James has always been a good walker. Since he took his first steps at 10 and a half months, he’s not stopped and he’s been on the go ever since. Even when he was little he rarely asked for carries and would happily plod along on our daily dog walks. Ever since we moved to Scotland he’s been desperate to get out into the mountains, “proper ones, with their tops in the clouds”. So far, all our walks in the hill have failed to convince him and he was still left longing to head up a mountain. The boy was ready for his first Munro. Dom explained if it was going to count as his first Munro, then he was going to have to walk all of it and promise to keep going. James didn’t need asking twice, he was most definitely ready for his first Munro.
James had the Munro bagging bug before they even started, he very quickly decided there was no point spending the day climbing one when they could do a circuit and get a few ticked off. They decided they would make a weekend of it and wild camp, well when I say they I really mean James decided and gave Dom his instructions! Now this invoked a whole new list of challenges and made route choice even more challenging.

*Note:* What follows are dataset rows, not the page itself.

Simulation summary

Formula  Symmetry  Case  Functional  Remark  Result  lab value
Al-Ag-Cu compound AlAgCu  Imma  -  rev-vdW-DF2  doubtful: it includes the strain energy of another functional's geometry  ΔE_f 0.09 eV atom⁻¹  -
NaBaNbBiO6  F-43m  at 12 GPa  PBEsol  -  atomic volume 13.5 Å³ per atom  -
YIn2N3 (yttrium indium nitride)  C2/c  -  r2SCAN  -  density ρ 7.471 g/cm³; nearest-neighbor distance averaged over all atoms 2.320 Å; cell parameter a 5.745 Å; b-axis length 10.13 Å; unit-cell parameter c 5.806 Å; lattice parameter β (conventional cell) 108.4 degrees  -
3R-NbS2  R3m  -  GFN1-xTB (tight binding)  -  electronic DOS in a window of about ±0.2 eV centered on the Fermi energy 1.393 states/eV per atom; average v_F 1.165 10⁵ m/s  -
Co2 Ge1 Si1  P21  -  PBE  -  cell parameter a 4.535 Å; b-axis length 4.537 Å; unit-cell parameter c 4.550 Å; density ρ 7.752 g/cm³; nearest-neighbor distance averaged over all atoms 2.345 Å; lattice parameter β (conventional cell) 90.61 degrees  -
Mo1 Se1 Te1  -  2D sheet  HSE06  doubtful  ionization energy 5.90 eV  -
Pb2ZrTiO6 (lead zirconium titanium oxide)  Pmm2  biaxially strained by +1% in the (100) plane  PBEsol  -  cell parameter a 3.973 Å; b-axis length 8.014 Å; unit-cell parameter c 4.307 Å; density ρ 7.865 g/cm³; nearest-neighbor distance averaged over all atoms 2.034 Å; shortest center-to-vertex distance in the O coordination polyhedron 1.760 Å  -
Pr-Al-Sn compound PrAlSn  I41md  -  SevenNet-0 (machine-learned potential)  without LO-TO splitting  top zone-centre optical mode 315 cm-1  -
HfSnS4 (hafnium tin sulfide)  P-4m2  at 1.5 GPa  PBE  -  theoretical band gap E_g 0.00 eV  -
Ba2ZrSnO6  P4/mmm  at 12 GPa  WC  -  theoretical direct gap E_g,dir 4.405 eV  BaZr0.5Sn0.5O3 (alloy, Pm-3m) at ambient pressure: band gap 4.2 eV (UV-vis diffuse reflectance at room temperature)
defect chalcopyrite CdGa2Se4  -  +1.5% biaxial strain in (110), no Poisson relaxation  PET-OMat-S (machine-learned potential)  -  energy relative to the unstrained structure 2.957 meV per atom; average of the two in-plane principal stresses (tension taken as positive) 1.119 GPa  -
Li2FeO3  Cmc21  +2% biaxial strain in the (100) plane  PET-OMat-S (machine-learned potential)  -  energy relative to the unstrained structure 3.879 meV per atom; average of the two in-plane principal stresses (tension taken as positive) 2.695 GPa  -
AlN (aluminum nitride)  F-43m  -  PBEsol  -  theoretical band gap E_g 3.18 eV  band gap 5.34 eV (zinc blende, indirect)
BaCaTi2O6  Fm-3m  -  PBEsol  -  minimum optical phonon frequency ω_min at the Γ point (imaginary modes negative) -142.8 cm-1; average electronic part of the relative permittivity 6.564; long-wavelength index of refraction (isotropic average) 2.562; Δn (n_e − n_o) 0.000  -
C8 Si7 Sn1  P3m1  -  PBEsol  -  hole effective mass (harmonic mean over directions) 0.612 m_0  -
wurtzite GaN  P63mc  -1% [0001] uniaxial strain  PBEsol  -  atomic volume 11.3 Å³ per atom  unstrained GaN (P63mc): volume 11.52 Å³/atom (diffraction)
Nb1 Pt2 S2 Te4  P3m1  biaxially strained by +1% in the (0001) plane  LDA  -  electronic DOS in a window of about ±0.2 eV centered on the Fermi energy 0.588 states/eV per atom  -
hexagonal InGaO3  -  -  LDA  -  theoretical direct gap E_g,dir 1.982 eV  InGaO3 (β-Ga2O3 type, C2/m): band gap 3.3 eV (approximate)
GaAl2P3 (gallium aluminum phosphide)  P3m1  biaxially strained by -2.4% in the (0001) plane  PET-OMat-S+D3(BJ) (machine-learned potential)  -  energy relative to the unstrained structure 14.53 meV per atom; average of the two in-plane principal stresses (tension taken as positive) -4.907 GPa  -
Li5 O5 Sb1  C2/m  +3% [001] uniaxial strain  PBEsol  without LO-TO splitting  top zone-centre optical mode 693 cm-1  -
TiPtSi2  P4/mmm  -  PBE  doubtful: the cell is unstable against strain in DFT  elastic constant C11 172.2 GPa; elastic constant C12 195.2 GPa; elastic constant C13 132.0 GPa; elastic constant C33 233.6 GPa; elastic constant C44 23.35 GPa  -
Cd3 Mg4 S4 Se3  R3m  biaxially strained by +2.4% in the (11-20) plane  PBEsol  doubtful: the differences between the cells may be largely numerical noise or rounding  hole effective mass (harmonic mean over directions) 0.424 m_0  -
CaPdCoAs2  P-4m2  -  optB86b-vdW  -  net magnetic moment μ 0.00 μB per atom  -
CdI2  -  sheet  r2SCAN  -  ionization energy 6.61 eV  -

We were fairly confident James would cope with the walking but we wanted to make it as easy as possible for him and that meant Dom would have to carry everything. It’s fair to say Dom is a little out of practice from his mountain marathon days so when faced with the prospect of carrying a huge pack with everything they’d need for a couple of days camping all on his own, he very quickly decided a nice easy route was vital. They decided on the Glas Maol circuit at Glenshee, taking in the munros Cairn an Turic, Cairn of Claise, Gals Maol and Creag leacach. With the ski centre carpark they could start quite high up limiting the amount they had to climb and with just 12 miles of walking they could tick off 4 munros.
As I waved an excited James off on his adventure, I must admit I was a little bit nervous it wouldn’t quite live up to his expectations. Would he get fed up and Dom then be stuck trying to coax him back down? I needed have worried it wasn’t long before my phone beeped and a picture of James at his first summit came through. His smile said it all and there was no way he’d be able to argue that these mountains weren’t high enough. They managed to find a lovely camping spot jut down from one of the summits which really helped to add to the camping up in the clouds experience. They had a great time and James had no trouble keeping up, It was definitely Dom who looked the most worse for wear out of the pair of them, on their return.

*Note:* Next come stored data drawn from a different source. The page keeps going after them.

DFT results

Crystal  Symmetry  System  Method  Remark  Energy of formation [eV]
In2Se5  I4/m  v_{Se} (q = 0) defect (4-fold site), In-rich limit, 28-atom supercell  MACE-MPA-0+D3(BJ) (machine-learned potential)  -  0.66
CuFeCo4Se8  I-4m2  v_{Se} (q = 0) defect (next to 3 Co and 1 Fe), vs. pure elements, 28 atoms/cell  DFT-HSE06  not the ground state; doubtful: it includes the strain energy of another functional's geometry  2.09
H6CdI2C2N2O2  P-1  v_{I} (q = 0) defect, vs. pure elements, 30 atoms/cell  TM  doubtful: it includes the strain energy of another functional's geometry  3.04
In2NAs  P1  v_{N} (q = 0) defect (site 3 of 3), vs. pure elements, 24 atoms/cell  vdW-DF2  doubtful: it includes the strain energy of another functional's geometry  -0.25
Ba4Ga3Ge  Pmm2  v_{Ga} (q = 0) defect (site 1 of 3), vs. pure elements, 32 atoms/cell  r2SCAN+D3(BJ)  -  1.33
Zr4Co7Ge6  Im-3m  neutral Ge vacancy, 34-atom cell, from the pure elements  DFT-PBEsol  -  3.18
Y3Ru2Al9  Immm  v_{Y} (q = 0) defect (17-fold site), vs. pure elements, 42 atoms/cell  BEEF-vdW  doubtful: it includes the strain energy of another functional's geometry  4.11
La2Cu2GeSn  P-6m2  Sn_{Ge} (q = 0) defect, vs. pure elements, 24 atoms/cell  PET-OMAD-S (machine-learned potential)  -  0.18
Sc4SeS3  P6_3/mmc  v_{Sc} (q = 0) defect (next to 3 S and 3 Se), vs. pure elements, 48 atoms/cell  DFT-PBEsol  -  1.76
CaC6  P63/mmc  neutral Ca interstitial, 42-atom cell, Ca-rich  DFT-PBEsol  doubtful: the cell, or its vacuum, may be too small for this result  0.34
VSb2Se4  C2/m  neutral Sb vacancy (site 1 of 2), 28-atom cell, from the pure elements  r2SCAN+rVV10  -  0.57
Cd2Zn3S3Se2  Cm  v_{S} (q = 0) defect (next to 1 Cd and 3 Zn), vs. pure elements, 30 atoms/cell  DFT-PBEsol  -  3.19
YAgSnTe3  P2_1/m  v_{Te} (q = 0) defect (next to 2 Sn and 3 Y), vs. pure elements, 24 atoms/cell  r2SCAN+SOC  -  2.97
YNi4In  F-43m  v_{In} (q = 0) defect, vs. pure elements, 24 atoms/cell  r2SCAN+rVV10  -  1.67
CaRh2Ge2  I4/mmm  Ge_{i} (q = 0) defect, vs. pure elements, 25 atoms/cell  DFT-HSE06  doubtful: it includes the strain energy of another functional's geometry  3.89
SrCaZn2Si2  P-3m1  Si_{i} (q = 0) defect, vs. pure elements, 24 atoms/cell  DFT (LDA)  doubtful: it includes the strain energy of another functional's geometry  1.48
TiNb3Co7Cu  Cm  neutral Co vacancy (next to 6 Co), 36-atom cell, from the pure elements  r2SCAN+rVV10  doubtful: the cells may be in different spin or electronic states, so their differences needn't come from the stated change  -0.07
CuRhSiS4  Imma  v_{Rh} (q = 0) defect, vs. pure elements, 56 atoms/cell  r2SCAN+D3(BJ)-ATM+SOC  doubtful: it includes the strain energy of another functional's geometry  4.24
ZrSi2C3  Pmm2  H_{i} (q = 0) defect, vs. pure elements, 24 atoms/cell  DFT (LDA)  doubtful: it includes the strain energy of another functional's geometry  0.04
Ni8Ge  I4/mmm  neutral H interstitial, 27-atom cell, Ge-rich  PET-OMat-S (machine-learned potential)  -  -0.08
Sc4CSe3  Cmmm  Se_{i} (q = 0) defect, vs. pure elements, 32 atoms/cell  DFT-r2SCAN  -  1.99
Co3Ni5  Pmm2  v_{Ni} (q = 0) defect (site 2 of 5), Co-rich limit, 32-atom supercell  optPBE-vdW  doubtful: it includes the strain energy of another functional's geometry  1.17
HfPt4Se10  P-3m1  neutral Pt interstitial, 45-atom cell, from the pure elements  DFT-r2SCAN  doubtful: it includes the strain energy of another functional's geometry  1.08
UNiGa5  P4/mmm  Ni_{Ga} (q = 0) defect (12-fold site), vs. pure elements, 28 atoms/cell  BEEF-vdW  not the ground state; doubtful: it includes the strain energy of another functional's geometry  0.38
CsGeO6I  P312  neutral F interstitial, 27-atom cell, from the pure elements  DFT-HSE06  doubtful: it includes the strain energy of another functional's geometry  0.74
Cd2HgZn2Te5  Cm  v_{Cd} (q = 0) defect (site 2 of 2), vs. pure elements, 30 atoms/cell  PET-OMat-S (machine-learned potential)  -  1.97
Ba2Sr3In5Sn  P-6m2  Sn_{In} (q = 0) defect (10-fold site), vs. pure elements, 33 atoms/cell  r2SCAN+SOC  doubtful: it includes the strain energy of another functional's geometry  -0.20
CaAuBi  Cmc21  neutral Ca vacancy, 24-atom cell, from the pure elements  optB88-vdW  doubtful: it includes the strain energy of another functional's geometry  2.16
In5GaP4Sb2  C222  In_{P} (q = 0) defect, vs. pure elements, 24 atoms/cell  DFT-PBEsol  doubtful: it relaxed to a cell whose proportions differ from the given one's by over 8%  1.83
Co3NiCu4  Amm2  v_{Co} (q = 0) defect (next to 4 Co, 6 Cu and 2 Ni), vs. pure elements, 32 atoms/cell  PET-OMat-S (machine-learned potential)  -  1.21
Ba2SnTe3  P-3m1  v_{Te} (q = 0) defect (next to 6 Ba), vs. pure elements, 24 atoms/cell  DFT (LDA)  doubtful: it includes the strain energy of another functional's geometry  4.76
V6MnCo  P4/mmm  Va_{Co} (q = 0) defect, vs. pure elements, 32 atoms/cell  r2SCAN+rVV10  -  3.91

The only problem now rather than quench James’ thirst for mountains it has instead fuelled his desire to try and climbed them all. He is adamant he’s going to get all 282 munros ticked off before he starts high school. He’s even started his own database cataloguing them all, what can I say he is definitely his father’s son! If he’s going to have any chance of getting them all done, we are going to have to give Dom a helping hand and try and slow him down so he has a slim chance of keeping up with him. So we’re on the lookout for a rucksack so he can carry a few of his things – what would everybody recommend for a decent child’s sized one suitable for a day In the hills.
Written by Helena Carey on Thursday, 21 September 2017.
Posted in Mountain High
Monika Strell 29 September 2017 at 11 34 | # Well done James! We are hoping to get up a few mountains this autumn/winter. Apparently it's not Corwin but me who is the weak link in that plan but we'll see ;-)
Kerry Teague 03 October 2017 at 22 12 | # Brilliant! Well done, James (and Dom!) Getting up some mountains is on our to do list this year too! Our closest mountains are the lovely (but rather small) Mournes. The challenge is that most of them begin close to sea level so pretty much all the height gain must be done on foot and access can be lengthy. But the rewards are great. I'll blog about how we get on - hopefully it will be a success and not a massive fail!